Open aliher1911 opened 1 year ago
The preferred solution here is to account for the key contribution for each individual version, rather than once per user key: https://github.com/cockroachdb/cockroach/issues/92254.
For reference, latchless GC was introduced in https://github.com/cockroachdb/cockroach/pull/83213.
Describe the problem
Latchless garbage collection introduced in 22.2 removes interference between GC and readers and writers by ensuring that readers never read below GC threshold and writers always write above it.
Unfortunately we have another point of contention - MVCCStats. And currently changes to the stats are not commutative.
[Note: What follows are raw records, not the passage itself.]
First-principles data

[DFT-HSE06] Cs4Sn2Te7 [C2/c, no. 15]: calculated lowest direct bandgap = 1.94 eV, calculated SOC-corrected band gap = 1.79 eV, calculated smallest same-k valence-to-conduction gap with SOC = 1.79 eV
[DFT-HSE06] tetragonal scheelite BiVO4 [I41/a, no. 88]: calculated lowest direct bandgap = 3.37 eV, calculated SOC-corrected band gap = 3.09 eV, calculated smallest same-k valence-to-conduction gap with SOC = 3.18 eV
[DFT-HSE06] K3NaAg2Sb2 [Pm, no. 6]: calculated lowest direct bandgap = 1.83 eV, calculated SOC-corrected band gap = 1.45 eV, calculated smallest same-k valence-to-conduction gap with SOC = 1.78 eV
[DFT-HSE06] EuF3 [P-3m1, no. 164]: calculated lowest direct bandgap = 5.15 eV
[DFT-HSE06] K2ZnCr4O14·2H2O [P-1, no. 2]: calculated lowest direct bandgap = 4.16 eV, calculated SOC-corrected band gap = 4.12 eV
[DFT-HSE06] Co2P2O7·2H2O [P21/c, no. 14]: calculated lowest direct bandgap = 4.88 eV
[DFT-r2SCAN] hexagonal Na2CO3: calculated lowest direct bandgap = 3.98 eV
[GW (G0W0@r²SCAN)] LaMnSbO [P4/nmm, no. 129]: calculated lowest direct bandgap = 1.51 eV, calculated SOC-corrected band gap = 1.06 eV, spectral weight of the quasiparticle peak at the VBM = 0.73, QP weight at the CBM = 0.70
[r²SCAN+rVV10] Ba2ZnTe2F2 [P-4m2, no. 115]: calculated lowest direct bandgap = 1.93 eV, calculated SOC-corrected band gap = 1.70 eV
[DFT-HSE06] Gd3MoO7 [Pnma]: calculated lowest direct bandgap = 1.67 eV
[DFT-HSE06] B2TeO6 [P21/c, no. 14]: calculated lowest direct bandgap = 5.26 eV, calculated SOC-corrected band gap = 5.24 eV, calculated smallest same-k valence-to-conduction gap with SOC = 5.26 eV
[DFT-HSE06] RaMnS3 [P63/mmc, no. 194]: calculated lowest direct bandgap = 0.78 eV, calculated SOC-corrected band gap = 0.78 eV
[r²SCAN+rVV10] Bi2O3 [Pbcn, no. 60]: calculated lowest direct bandgap = 3.10 eV, calculated SOC-corrected band gap = 2.33 eV; vs lab value: Bi2O3 (tetragonal): band gap 2.78 eV; Bi2O3 (β, tetragonal, P-421c): band gap 2.58 eV
[DFT-HSE06] SrLaVO4 [Cc, no. 9]: calculated lowest direct bandgap = 2.76 eV
[DFT-HSE06] Sr4GeAs4 [P-43n, no. 218]: calculated lowest direct bandgap = 1.41 eV, calculated SOC-corrected band gap = 1.32 eV
[DFT-HSE06] Li2ReF6 [P42/mnm, no. 136]: calculated lowest direct bandgap = 4.03 eV
[DFT-HSE06] Na2AcIO6 [P21/c, no. 14]: calculated lowest direct bandgap = 4.83 eV, calculated SOC-corrected band gap = 4.43 eV, calculated smallest same-k valence-to-conduction gap with SOC = 4.84 eV
[DFT-HSE06] C-type RhP3O9: calculated lowest direct bandgap = 4.09 eV, calculated SOC-corrected band gap = 4.07 eV
[DFT-HSE06] NaZn2(SeO3)2(OH) [Pnma, no. 62]: calculated lowest direct bandgap = 5.69 eV, calculated SOC-corrected band gap = 5.69 eV
[GW (G0W0@r²SCAN)] Bi3AlO6 [Cmc21]: calculated lowest direct bandgap = 4.32 eV, spectral weight of the quasiparticle peak at the VBM = 0.76, QP weight at the CBM = 0.82, calculated SOC-corrected band gap = 3.48 eV, calculated smallest same-k valence-to-conduction gap with SOC = 3.59 eV
[GW (G0W0@r²SCAN)] Bi6MoO12 [R-3, no. 148]: calculated lowest direct bandgap = 3.15 eV, spectral weight of the quasiparticle peak at the VBM = 0.75, QP weight at the CBM = 0.75, calculated SOC-corrected band gap = 2.67 eV, calculated smallest same-k valence-to-conduction gap with SOC = 3.04 eV
[DFT-r2SCAN] TlTiSbO6 [P312]: calculated lowest direct bandgap = 2.19 eV, calculated SOC-corrected band gap = 2.04 eV
[DFT-HSE06] YNpGe2O8 [I-4m2, no. 119]: calculated lowest direct bandgap = 2.58 eV
[DFT-HSE06] LaCrPoO6 [P-31c]: calculated lowest direct bandgap = 2.12 eV, calculated SOC-corrected band gap = 2.08 eV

Calculated properties

1. (0001) face of ruthenium with 25% of its hcp hollows filled by oxygen in a 2×2 superstructure, surface Ru atom (bonded to O and 9 Ru, and to N of the adsorbate; 1.1 Å below the adsorbate-free surface's top heavy atom) beside the adsorbed product of the step SiMe3(NMe2) → SiMe3* + NMe2*, adsorbed at a surface density of 0.99 × 10¹⁴ per cm²: PBEsol ΔSCF on r²SCAN+rVV10 geometries (remark: its lab check passed, but had no case like this; the product may have lower forms) core-level Ru 3d5/2 binding energy (from the Fermi level, calibrated to one measured line) 280.23 eV, core-level Ru 3d5/2 binding-energy shift (relative to the substrate's own line) 0.24 eV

We only count the size of a key once for the whole history (because we want to reflect prefix compression) and count the size of timestamp for every key. To maintain this invariant, when key is added for the first time, its size is added to MVCCStats and when last version is removed by GC (MVCC tombstone was placed and age of tombstone exceeds gc.ttl) then key size is subtracted from MVCCStats.
Since we removed latches from GC requests, they could now be evaluated in parallel to writes for the same key. GC request would iterate key versions and determines that it removed last version of the key. Put request on the other hand still sees previous tombstone and decides that it is not a first key in history. GC request would then decrease MVCCStats values, but Put request would not increment them.
To Reproduce
It is not easy to reproduce in the live system, but test might be possible using TestingKnobs that would pause request executions it correct points. Issue seems like a classic race condition.
Expected behavior A clear and concise description of what you expected to happen.
Environment:
Additional context The effect of incorrect stats is not significant. Since it is quite an unlikely event, difference would not skew things like GC or range split decisions significantly. Consistency checker will flag it, but won't cause nodes to panic.
Jira issue: CRDB-21586